Latest Article|September 3, 2020|Free
::Making Grown Men Cry Since 1992
3 min read
Get Action is the name of a long-running, ecstatically earnest garage rock band from Albuquerque that features Bill Bunting on vocals, Ashley Floyd and Scott Brown handling guitars with a rhythm section comprised of bassist Zac Webb and stickman Ben Levine. Their new album, Right on Time, will be released on November 18 at the Moonlight Lounge for local listeners eager to soak up their post-election blues with some tremulous 1960s-soaked rocanrol music. Reminiscent of the best seizure-inducing sounds from a bygone era, but updated to include an anxious awareness of today’s societal angst, songs like “Back on the Wave” demonstrate a groovy millennial triumphalism rooted in pop psychedelia, while the title track just plain rocks the fuck out with blazing guitars, an overdriven rhythm section and petulant vocals that herd listeners right over the edge of what’s considered socially acceptable. All that and cover art by Alibi alum Jeff Drew make this upcoming Bandcamp release worth the wait.
Alt.rock duo Karie Morgan and Maurico Paez are The Talking Hours, a Burque band noted for their skeleton-shaking, noise-nuanced garage rock. Their first full length recording, Golden, drops on Dec. 1; lucky listeners should visit The Talking Hour’s Bandcamp page as soon as possible though, to order one of this town’s best and bad-ass examples of brutal sonic bombardment to come along this year. With one-word tuneage titles like “Weapon,” “Noose” and “Fizzle” this album takes naturally uncomfortable musical moments and lovingly crafts them into deadly nocturnes to nothingness. Of particular interest: the perversely percussive title track, nearly mechanical in execution, divines a raw, relentless hopelessness from its burning bass line, from the repetition of vocal line that states in broad half-whispered, half-shouted tonalities, “I”m golden, I’m golden but I’m silver without you.”

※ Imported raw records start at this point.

First-principles data

Fe3Pt2Ni [P4/mmm], (110) surface, 5.6 Å film; DFT-r2SCAN; density of states N(E) averaged over approximately EF ± 0.2 eV 0.750 states/eV per atom; spin polarization ratio near the Fermi energy -67.32 %; largest local magnetic moment (spin contribution) 3.473 μB
ordered Cd₀.₅Hg₀.₅C₂N₂Se₂ [P1, triclinic], I_{Se} defect, sublattice concentration 1/8; DFT-r2SCAN; net magnetic moment of the simulation cell (spin only) 1 μB; largest local magnetic moment (spin contribution) 0.280 μB
MgAuF5 [P-1], In substituting for Mg, 1 in 4; DFT-HSE06; cell length a 3.895 angstrom; b-axis lattice constant 5.186 angstrom; lattice parameter c 5.521 angstrom; mean distance between the dopant and its 6 nearest neighbours 2.078 angstrom; change in cell volume per atom 3.579 %
CaAg2Zn2 [I4/mmm]; DFT-HSE06; density of states N(E) averaged over approximately EF ± 0.4 eV 0.365 states/eV per atom
Co₃Mo₂Ru₃ [Amm2, orthorhombic], Mo_{Co}⁰ defect (site 2 of 2), 32-atom cell, chemical potentials of the pure elements; SevenNet-0 (machine-learned potential); formation energy E_f 0.08 eV
ordered MoS₀.₅Te₁.₅ [P6̄m2, hexagonal], Sᵢ⁰ defect, calculated in a cell of 48 atoms; rVV10 (remark: doubtful); net magnetic moment of the simulation cell (spin only) 0.285 μB; largest local magnetic moment (spin contribution) 0.084 μB
Ta2PdAl3 [P63/mmc]; EAM (force field) (remark: doubtful: it relaxed to a cell whose proportions differ from the given one's by over 8%); single-crystal elastic constant C44 20.70 GPa; VRH Poisson's ratio 0.402; aggregate compressional wave velocity VP 4.370 km/s; transverse elastic wave velocity in the polycrystal 1.768 km/s; θD from elastic constants 232.2 K
SrWGaO5 [C2/c], (110) surface, 10.3 Å film; rMS-RPBEl; workfunction 2.25 eV
AgSbSn [F4̄3m, cubic]; DFT-r2SCAN; volume per atom 26.3 Å³ per atom
PbPd₂Sc [Fm3̄m, cubic], (110) surface plane, 9.3 Å thick layer; DFT-PBEsol; specific surface energy 1.08 J/m²
HfSe₃, V_{Hf}⁰ defect in a sheet, calculated in a cell of 32 atoms; DFT-r2SCAN (remark: doubtful); workfunction 5.61 eV
NTaW [P4/nmm, tetragonal], (100) surface plane, 9.2 Å thick layer; r²SCAN+SOC; workfunction 3.85 eV
HfCu2Si2 [I4/mmm]; DFT-PBEsol; compression modulus 161 GPa
LaRhSn [P-62m]; DFT-r2SCAN; volume per atom 23.0 Å³ per atom
AgAl₂V [P4/mmm, tetragonal]; DFT-r2SCAN; computed band gap 0.00 eV
GaMn₂Zn₅ [Pbam, orthorhombic], Hᵢ⁰ defect, calculated in a cell of 32 atoms; r²SCAN+rVV10; density of states N(E) averaged over approximately EF ± 0.4 eV 0.350 states/eV per atom; spin polarization ratio near the Fermi energy -30.34 %; net magnetic moment of the simulation cell (spin only) 24.49 μB; largest local magnetic moment (spin contribution) 3.487 μB
B₂Mo₃ [P4/mbm, tetragonal], Zr_{Mo} defect (12-fold site), sublattice concentration 1/18; DFT-r2SCAN; cell length a 6.044 angstrom; lattice parameter c 3.167 angstrom; mean distance between the dopant and its 12 nearest neighbours 2.673 angstrom; change in cell volume per atom 1.433 %
Yb2Au3Sn2 [C2/m], neutral Yb vacancy (next to 7 Au, 6 Sn and 1 Yb), 42-atom cell; DFT-r2SCAN (remark: doubtful: the average over energy may be far from the value at the Fermi level itself, and can even change the other way); density of states N(E) averaged over approximately EF ± 0.4 eV 3.718 states/eV per atom
AlN₃Ti₂V₂ [P6₃/mmc, hexagonal]; DFT-r2SCAN; density of states N(E) averaged over approximately EF ± 0.4 eV 0.531 states/eV per atom
ramsdellite O₂Ti, Cr_{Ti} defect, sublattice concentration 1/8; DFT-PBEsol; substitution energy 4.00 eV
C₅HfTa₅ [C2/m, monoclinic]; BEEF-vdW; density of states N(E) averaged over approximately EF ± 0.4 eV 0.332 states/eV per atom
La₂O₇Si₂ [P1, triclinic]; DFT-r2SCAN; cell length a 6.768 angstrom; b-axis lattice constant 6.951 angstrom; lattice parameter c 6.988 angstrom
AsRuS [P2₁, monoclinic]; DFT-HSE06; cell length a 5.879 angstrom; b-axis lattice constant 5.891 angstrom; lattice parameter c 5.959 angstrom; crystallographic density Dx 7.236 g cm⁻³; average nearest-neighbor distance 2.313 angstrom; angle β between the conventional lattice vectors a and c 112.3 ° [experimental value: AsRuS (ruarsite, P21/c): density = 7.08 g/cm³]
Si₄Ta₃Zr₂ [P2₁/c, monoclinic], (010) surface plane, 13.6 Å thick layer; vdW-DF3-opt1; workfunction 3.89 eV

When the reaction O-H* + O-Si(OEt)3* → (O)2Si(OEt)2* + EtOH (later ligand exchange; following O-H* + Si(OEt)4 → O-Si(OEt)3* + EtOH; the grafted Si is bonded to one O of the surface) on hydroxylated α-Al2O3(0001), with 15.3 bridging OH per nm² (1.37 nm² cell) is calculated with ωB97M-V//r2SCAN+rVV10 (remark: r2SCAN+rVV10 missed its lab check on barriers), the E_act is 1.31 eV and the reverse activation energy from the adsorbed products is 0.93 eV. When the etch step H2O2(g) → H2O (near the surface, with no covalent bond to it) + O (on its neighbour Si and the site's own Si), with the surface's Si-Si (the named bond) parted (the first reaction of H2O2 near the Si-Si back bond of (*Si)3SiH) on Si(111), with one H on each top Si atom (1.15 nm² cell) is calculated with r2SCAN+rVV10 (remark: this method missed its lab check on barriers; a structure isn't fully relaxed; another bond may react more easily), the Ea from the adsorbed state is 0.98 eV, the ETS relative to the separated reactants is 0.77 eV, the transition-state energy relative to the final state, ETS − EFS is 5.34 eV and the overall barrier (largest rise from any state to a later one) is 0.98 eV. We ran RPBE//r2SCAN+rVV10 on the etch step (*Si)2GeCl2 + Cl(g) → (*Si)GeCl3 + *Si• (Cl• breaking the Ge-Si back bond, from the Ge side; once the site has reacted with 1 Cl2) on Si0.5Ge0.5(100)-(2×1), with one Cl on each dimer atom (at a site where one Ge atom starts bonded to Cl at 2.14, Cl at 2.24, Si at 2.37, Si at 2.46 Å, 1.22 nm² cell) (remark: r2SCAN+rVV10 missed its lab check on barriers; includes the strain of a crowded layer; its electronic state is in doubt; one random arrangement of the alloy; semilocal DFT tends to lower or remove radicals' barriers; the etchant has already bound at the start; the path was followed in a higher electronic state; the saddle may be that of another motion) and found that its ΔE‡ relative to the initial state is 0.05 eV. When the etch step (*O)Si(CH3)3 + HCl(g) → *OH + SiCl(CH3)3(g) (HCl breaking the last Si-O back bond) on α-cristobalite SiO2(101) surface with 4.9 single silanols/nm² (lateral cell size: 1.63 nm²) is calculated with r2SCAN+rVV10 (remark: this method missed its lab check on barriers), the Ea (from the adsorbed state) is 1.18 eV, the ETS (relative to separated reactants) is 0.90 eV, the reverse activation energy relative to the adsorbed products is 1.17 eV and the effective activation energy Ea,eff (largest rise from any state to any subsequent state, desorption included) is 1.18 eV. We ran rev-vdW-DF2//r2SCAN+rVV10 on the reaction CF3C2H4SH → C3H4F3S* + H* (by S-H scission, on the surface's metal atoms) on clean TiN(100) (1.16 nm² periodic slab model) (remark: r2SCAN+rVV10 missed its lab check on barriers; a structure isn't fully relaxed) and found that its activation barrier relative to the adsorbed state is 0.58 eV and its apparent activation energy relative to the separated reactants is -0.23 eV. We ran rev-vdW-DF2//r2SCAN+rVV10 on the reaction Al (adatom) + Si (top layer) → Al (top layer) + Si (adatom) (an adatom's exchange into the top layer) on clean Si(001)-2x1 with its in-plane lattice constant changed by +1.5% (2.44 nm² simulation cell) (remark: not checked against measurements; a bare dimer is flat rather than buckled in some state; a higher saddle may lie on the way; its electronic state is in doubt; on this stretched face a flat dimer may be lower) and found that its E_act is 1.13 eV and its reverse barrier height Eb,rev is 0.67 eV. We ran r2SCAN+rVV10 on the ligand transfer F* + BCl3 → Cl* + BFCl2, which hands Cl to a top Hf atom (originally bonded to 5 F and 3 O) on fluorinated monoclinic HfO2(-111) surface at a F coverage of 18.3 nm⁻² (in-plane supercell area: 1.31 nm2) (remark: this method missed its lab check on barriers; a lower path may exist; a surface atom is also pulled from its site; the starting site has a lower form; the surface is metastable, as it has a lower form) and found that its Ea from the adsorbed state is 0.92 eV, its ETS relative to the separated reactants is 0.47 eV and its reverse activation energy from the adsorbed products is 0.57 eV. We ran rev-vdW-DF2 on r2SCAN+rVV10 geometries on the reaction Al-O + NH3 → Al-NH2 + H-O of one molecule with one Al-O bond in Zr2Al2O7 (amorphous) (attack at Al with 5 O nearest neighbors, breaking a typical 1.78 Å bond to O, which has 2 Al and 1 Zr neighbors and bond angles of 95° and 136° with that bond) (remark: barely checked against measurements; a learned potential made the glass; other bonds change too; probably about 0.2 eV too low, to judge by coupled cluster on molecules; the search is unsure in glasses with a metal; the attacked bond doesn't fully break) and found that its ETS − E(lowest state of the molecule beside the bond) is 0.99 eV. We ran ωB97M-V//r2SCAN+rVV10 on the reaction [C4H9O3P]H* + HfCl4 → [C4H9O3P]HfCl3* + HCl at a full inhibitor layer of butylphosphonic acid (bound by BuPO3H2 + OH* → PC4H10O3* + H2O; 3.4 per nm²) on OH-terminated a-MoO3 (4.1 OH/nm²) as a model for molybdenum native oxide (1.46 nm² periodic slab model) (remark: not checked against measurements; a structure isn't fully relaxed; from a constrained structure, not a true saddle; one patch of a glass that a learned potential made) and found that its activation barrier relative to the adsorbed state is 0.52 eV. When the reaction N-H* + Ru(EtCp)2 → N-Ru(EtCp)* + EtCpH (Ru(EtCp)2 = bis(ethylcyclopentadienyl)ruthenium) on NH2/NH3-terminated AlN(0001), with NH2 on 3/4 and NH3 on 1/4 of the topmost Al atoms (1.00 nm² periodic slab model) is calculated with HSE06-D3(BJ)//r2SCAN+rVV10 (remark: r2SCAN+rVV10 missed its lab check on barriers; a lower path may exist; crowded by its periodic images; the polar slab has an unscreened field), the activation barrier relative to the adsorbed state is 3.73 eV. When the reaction C2H4(g) → C2H4* (addition to dangling bonds; one C atom bonds to each site) at an atom of a step's edge and a top atom bonded to it (bare C and bare Si) on H-covered 4H-SiC(0001) with bilayer steps, apart from the reacting sites (2.62 nm² simulation cell) is calculated with r2SCAN+rVV10 (remark: this method missed its lab check on barriers; no saddle was found), the ΔE‡ (from the start of the path) is 0.00 eV. We ran HSE06-D3(BJ)//r2SCAN+rVV10 on the ligand transfer F* + AlCl(CH3)2 → CH3* + AlFCl(CH3), which hands CH3 to a top Zr atom (originally bonded to 6 F) on (100) face of β-ZrF4 (in-plane supercell area: 1.54 nm2) (remark: r2SCAN+rVV10 missed its lab check on barriers; a higher saddle may lie on the way; the barrier may be largely the molecule's release from another site) and found that its Ea from the adsorbed state is 0.93 eV, its ETS relative to the separated reactants is -0.81 eV, its reverse activation energy from the adsorbed products is 0.61 eV and its Ea,overall (largest rise from any state to a later one, incl. desorption) is 2.13 eV.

Okay, this is my album of the week. That is to say it’s the one thing I listened to over and over as the weather turned cold, the birds abandoned Burque, and the leaves shook themselves from the trees, grandly and grieviously. WURM (Art Black and Bobby Stewart) are known for making industrial-strength noise that’s skewed only slightly toward the rocanrol side of things, and Paralysis Machine is no exception. I’m particularly fond of the wondrously alien-attack-like nuance on “MetaLik” and would not be surprised to find out that humans have been taken aboard certain spaceships and sent out into deep space while this sonic event parades around, all nude and noisy in the background. Other highlights of this hellaciously hellish vision include the literally stunning, epileptic episode enhancing “Kaos Ohmen” and “Gnaw on Light,” an almost ambient creation that induces a clarity that at first seems like death but really has orgasmic undertones.